Are Tx and Rx rings assigned as a pair to a mac client ? Can a client
have more Tx rings than Rx rings ? What controls this ? Does the ncpus
parameter control how many Tx rings a client is assigned ?


>>>> 	Q7.2) From the explanation of mac_promisc_add(), it seems like
>>>> 	     the mac_promisc_add() could be called without setting
>>>> 	     MAC address via mac_unicast_add(). Is this correct?
>>>> 	     If so, what is the expected behaviour?
>>>>
>>>
>>> Currently we provide the same semantics as a switched  
>>> environment, i.e. a MAC client will see the same traffic that  
>>> would be seen by a NIC connected to a switch.
>>>
>>>
>>
>> Is there a way to see only the multicast traffic associated with  
>> all mac
>> clients - union of all mac_client multicast_add addresses. The MULTI
>> promisc option seems more a way to weed to unicast and broadcast  
>> traffic
>> on the wire and pass all wire multicast traffic up - including  
>> ones the
>> system may not be interested in ? Is this the case ?
>>
>
> These broadcast flags apply not only to the incoming received  
> traffic but also the traffic sent my MAC clients of the same  
> underlying MAC. I.e. a MAC client PROMISC_MULTI callback will also  
> see all multicast traffic sent by the other MAC clients defined on  
> top of the same MAC. In order to preserve the semantics that are  
> implemented by a real physical switch, this applies to *all*  
> multicast traffic, not just the multicast groups that were
"joined"
> by the individual MAC clients.
>
Ok - thanks for the clarification .. Can you add some text to the doc  
also
to this effect ..

>>> Another option would be to generalize this with the shared  
>>> ethernet model, and allow a MAC client to specify that it wants  
>>> to observe all traffic via a separate promiscuous type. I need to  
>>> see how this can be added to the API.
>>>
>>
>> This will be very useful. How about something MAC_PROMISC_CLIENTS ?
>>
>
> The new modes will be:
>
> * ALL: all traffic, including all traffic sent by MAC clients and  
> traffic seen by the hardware
> * FILTERED: all multicast and broadcast traffic, plus the traffic  
> to the unicast MAC addresses associated with the MAC client.
> * MULTI: all multicast and broadcast traffic received on the wire  
> and sent by the MAC clients
>
OK.

Thanks
-Narayan

Nicolas Droux

2007-Oct-19 22:33 UTC

head link

[crossbow-discuss] Comments on updated arch document

Hi Narayan,

On Oct 17, 2007, at 5:53 PM, Narayan Venkat wrote:
> Hi Nicolas
>
> Thanks for the response ..
>
>> In general it seems that the issues being discussed are related to
>> either (1) the port of the existing LDOM functionality to the
>> updated MAC client interfaces introduced by Crossbow, or (2) the
>> addition of new LDOM functionality based on these new APIs.
>>
>
> The primary goal for us is to address the first case - the port of the
> existing LDom functionality already released to customers.
Yes, these are the issues that we need to address for the initial  
putback.
> But there
> is new LDoms functionality on the horizon that must be addressed as
> well.
> The new features is expected show up in the same time frame as  
> Crossbow.
If there''s additional functionality which is needed by LDOM which has  
an impact on Crossbow then the functional and schedule requirements  
for these new features needs to be clearly communicated to us.
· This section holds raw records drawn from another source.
Simulation summary

Compound & Symmetry & System & Method & Remark & Maximum zone-center phonon frequency (no LO-TO splitting) [cm⁻¹] \\
\hline
MgO$_3$Zn$_2$ & #156 & -0.75% (0001) biaxial strain & PET-MAD-S 1.6 (machine-learned potential) & without LO-TO splitting & 609 \\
1. hexagonal HfMoN₂ (space group P6̄m2): PBE energy of formation -0.92 eV/atom
2. orthorhombic MnFe₂Ni (space group Pmmm): MEAM (force field) volume 11.8 Å³/atom
3. AlGaV2Se8 (space group C2), -0.75% biaxial strain in the (001) plane: CHGNet 0.3.0 (machine-learned potential) energy relative to the unstrained cell 0.154 meV/atom, mean in-plane stress, positive in tension -0.121 GPa
4. orthorhombic CdVO₃ (space group Cmmm): PBEsol largest spin moment on one atom 1.019 μB, energy relative to the Cmcm structure 305.6 meV/atom
5. In2AlSb2As (space group P3m1): PBEsol lattice constant a 4.418 Å, lattice constant c 10.78 Å, density 5.241 g/cm³, mean distance to the nearest neighbour 2.634 Å, shortest distance from Sb to its first shell of neighbours 2.686 Å, longest distance from Sb to its first shell of neighbours 2.808 Å
6. YIn5N6 (space group P-3m1): PBEsol shear modulus (Hill average) 98.65 GPa, Young's modulus (Hill average) 249.2 GPa, elastic constant C11 326.4 GPa, elastic constant C12 109.3 GPa, elastic constant C13 94.85 GPa
7. ZrSi4C5 (space group R3m): GFN1-xTB (tight binding) hole mass (harmonic mean over directions) 1.292 m_e
8. sinoite (Si₂N₂O), [100] axis strained uniaxially by -1.2%: LDA longest distance from Si to its first shell of neighbours 1.724 Å, mean transverse strain 0.254 %
9. tetragonal ordered Cd₀.₅Zn₂.₅Sb₂ (space group P4̄2m): PET-OMat-S (machine-learned potential) volume 27.1 Å³/atom
10. tetragonal BaPbTi₂O₆ (space group I4mm), biaxial ε_∥ = -0.8%, (001) plane: PBEsol volume 12.7 Å³/atom
11. trigonal Ni₂AgSn₂ (space group P3m1): SevenNet-l3i5 (machine-learned potential) (remark: without LO-TO splitting) top optical phonon 217 cm-1
12. rhombohedral As₂S₃ (space group R3̄m): HSEsol calculated band gap 1.10 eV; vs measured: As2S3 (amorphous): optical gap 2.32 eV (300 K, liquid quenched)
13. MoNi (space group R-3m): r2SCAN density of states within about 0.2 eV of the Fermi level 1.144 states/eV per atom, mean Fermi velocity 4.452 10⁵ m/s
14. Sn2SiGeSe8 (space group P-1), at 4 GPa: revPBE calculated band gap 0.00 eV
15. Cd6S2Se3Te (space group P3m1): r2SCAN density 5.317 g/cm³, mean distance to the nearest neighbour 2.619 Å, lattice constant a 4.330 Å, lattice constant c 21.22 Å, mean distance from the Cd site to its 4 nearest neighbours 2.655 Å
16. R8 Si (space group R3̄): PBE (remark: without LO-TO splitting) top optical phonon 470 cm-1; vs measured: Si (diamond cubic, Fd-3m): highest zone-centre phonon 520 cm⁻¹ (single crystal, micro-Raman)
17. tetragonal CaSnGe₂ (space group P4/mmm): PET-OMAD-S (machine-learned potential) volume 21.6 Å³/atom
18. hexagonal Ru₃Si₂ (space group P6̄m2): PET-OMat-S (machine-learned potential) lowest optical phonon at the zone centre (negative if imaginary) -133.8 cm⁻¹
19. HgZnSe2 (space group P3m1), -1.6% biaxial strain in the (10-10) plane: LDA calculated band gap 0.00 eV
20. hexagonal WSi₂ (space group P6₂22), biaxial ε_∥ = +1.6%, (0001) plane: HSEsol calculated smallest direct gap 0.992 eV
21. orthorhombic ordered Ba₀.₅Sr₀.₅Hf₀.₅Zr₀.₅O₃ (space group Pmmm), applied [001]–[010] shear of +2.25%: PBE0@PBE (remark: doubtful: the cells may differ in a second way, such as a distortion that only some of them made, so their differences needn't come from the stated change) calculated smallest direct gap 6.181 eV
22. orthorhombic In₂O₃ (space group Pbca), applied [100]–[001] shear of +0.75%: r2SCAN hole mass (harmonic mean over directions) 2.180 m_e, energy relative to the unstrained cell 0.177 meV/atom, shear stress 0.601 GPa
23. BiSbTe3 (space group R3m): r2SCAN+D3(BJ) energy of formation -0.20 eV/atom
24. monoclinic ordered Ge₀.₅Si₂.₅N₄ (space group Pm), biaxial ε_∥ = +1%, (001) plane: PET-OMat-S (machine-learned potential) volume 11.1 Å³/atom
25. cubic Li₂AgSb (space group F4̄3m): r2SCAN volume 18.0 Å³/atom; vs measured: volume 17.83 Å³/atom (diffraction)
26. Bi2Te2Se, sheet, +3% biaxial strain in its plane: LDA hole mass (harmonic mean over directions) 0.577 m_e
27. trigonal ordered Ge₀.₇₅Si₀.₂₅ (space group P3̄m1), biaxial ε_∥ = +1%, (112̄0) plane: Tersoff (force field) lowest optical phonon at the zone centre (negative if imaginary) 74.10 cm⁻¹
28. orthorhombic HfSnO₄ (space group P2₁2₁2): PBEsol energy of formation -2.69 eV/atom
29. tetragonal ordered AlAs₀.₂Sb₀.₈ (space group P4/mmm): PET-OMAD-S (machine-learned potential) volume 20.9 Å³/atom
30. rhombohedral ordered Mg₀.₅Cd₀.₅S (space group R3̄m), at p = 4 GPa: PBE volume 18.5 Å³/atom
31. CoNi2Cu2 (space group R-3m), -0.5% biaxial strain in the (10-10) plane: PET-OMat-S (machine-learned potential) volume 11.1 Å³/atom
32. Ba2Hf2O5S (space group Pmmm), at 12 GPa: PBE0@PBE calculated smallest direct gap 4.166 eV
Computed values

LaAuIn2Si (#44) was studied in MACE-MPA-0 (machine-learned potential) (remark: doubtful: it relaxed to a cell whose proportions differ from the given one's by over 8%; without LO-TO splitting), where its highest zone-center phonon equals 275 cm-1.
Within DFT-PBEsol, CsRbSF6 (#156) is found to have a volume of 17 Å³/atom.
Within SCAN, MnCoNiTl (#216) is found to have a magnetic moment of 1.4 μB/atom.
GaSc2In3N6 (#156) was studied in DFT-r2SCAN (remark: without LO-TO splitting), where its highest zone-center phonon equals 641 cm-1.
Within LDA (VWN), TiRuCu2 (#123) is found to have a density of states within about 0.2 eV of the Fermi level of 0.267 states/eV per atom and a mean Fermi velocity of 3.045 10⁵ m/s.
Se (#63) was studied in HSE06+D3, where its volume equals 31 Å³/atom. Measurements on Se (P21/c) find a volume of 29.81 Å³/atom (299 K, diffraction).
Within DFT-HSE06, WRu2Li (#225) is found to have a calculated band gap of 0.0 eV.
Within DFT-HSE06, LiTiPtIn (F-43m) is found to have a calculated smallest direct gap of 1.937 eV.
TiTaSb (I4/mmm) (+1.8% shear strain between [001] and [110]) was studied in SevenNet-0 (machine-learned potential), where its lowest optical phonon at the zone centre (negative if imaginary) equals 59.43 cm⁻¹.
YTi2TaO8 (I-4m2) was studied in MACE-MPA-0 (machine-learned potential), where its shear modulus (Hill average) equals 36.43 GPa, its Young's modulus (Hill average) equals 102.7 GPa, its elastic constant C11 equals 311.7 GPa, its elastic constant C12 equals 97.05 GPa, its elastic constant C13 equals 126.4 GPa and its elastic constant C33 equals 378.4 GPa.
Within SevenNet-l3i5 (machine-learned potential), GeZr2O6 (#8) is found to have a formation energy of -2.6 eV/atom.
Within DFT-HSE06, CuGa2S3Br (#8) is found to have a calculated band gap of 2.2 eV.
Within DFT-PBEsol, CdCN2 (#122) (-0.75% (100) biaxial strain) is found to have a lowest optical phonon at the zone centre (negative if imaginary) of 28.53 cm⁻¹.
Within DFT-r2SCAN, Cu2PtNi (#47) is found to have an elastic Debye temperature of 318.6 K.
Within DFT-PBEsol, FePtCoNi5 (#123) is found to have a formation energy of -0.1 eV/atom.
CsCl-type KH (#221) was studied in DFT (LDA), where its volume equals 17 Å³/atom. When KH (Fm-3m) is measured, the volume is 23.15 Å³/atom (diffraction).
inverse Heusler Mn2NiGa (#216) was studied in PBEsol+DMFT, where its calculated band gap equals 0.0 eV.
InCu2SiS4 (I-42m) was studied in DFT-PBEsol, where its volume equals 19 Å³/atom.
Sc2AlGaN4 (#12) (+2.4% (001) biaxial strain) was studied in DFT (LDA), where its volume equals 10 Å³/atom.
Within rev-vdW-DF2, Li2SbTe (#38) is found to have a density of states within about 0.2 eV of the Fermi level of 0.276 states/eV per atom and a mean Fermi velocity of 10.32 10⁵ m/s.
B4CO4 (I-4) was studied in DFT-PBEsol, where its lowest optical phonon at the zone centre (negative if imaginary) equals 475.1 cm⁻¹, its mean electronic relative permittivity equals 3.822, its long-wavelength refractive index (mean over directions) equals 1.955 and its birefringence (extraordinary less ordinary index) equals 0.011.
CdIn2SiO6 (#148) was studied in DFT-HSE06, where its volume equals 11 Å³/atom.
Within BLYP, BaTa2Se6 (#162) is found to have a volume of 33 Å³/atom.
Be4SeO3 (#215) was studied in WC (remark: doubtful), where its hole mass (harmonic mean over directions) equals 0.749 m_e.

If  
additional work is needed on Crossbow, then we need to discuss the  
vehicle for these changes, and the potential impact of that work on  
the existing Crossbow schedule, other existing projects, and future  
funded projects needs to evaluated, tracked and the effort staffed.  
Unless you give us that information we can''t plan for that work. And  
we cannot get into detailed design discussions if the functional  
requirements are not clearly communicated first.
>> So given my latest response below, what are in your opinion the
>> remaining issues which are directly related to the port of the
>> existing LDOM functionality to the new MAC API?
>>
>
> Quick summary of issues that still needs resolving for the port are:
>
> - How is ring to CPU mapping change when DR happens
I think this was answered at length below. Do you have any remaining  
issues on this topic?
> - How multiple mac address assigned to a single client correspond
>      to the rings owned by the client
I don''t agree that this is required for the port as part of the  
initial Crossbow putback. From what I could tell LDOMs today doesn''t  
allow multiple MAC addresses to be assigned to vnets in the first place.
> - Usage of HW mac addr slots in the NIC and automatic switching
>      to layer-2 filtering and promisc mode.
I think I answered your questions about this point below. Also today  
there''s no hardware classification done in hardware for LDOMs,  
whether in promiscuous mode or not. So I don''t understand why you  
consider this a requirement for the initial port.
> - Separation of incoming traffic and association with Rx rings
"Association with Rx rings" is a bit vague.

As I described in my previous emails and below, individual  
connections will be fanned out to the rings that are member of a  
group associated with a MAC client, or the fanout will be done in  
software between soft rings.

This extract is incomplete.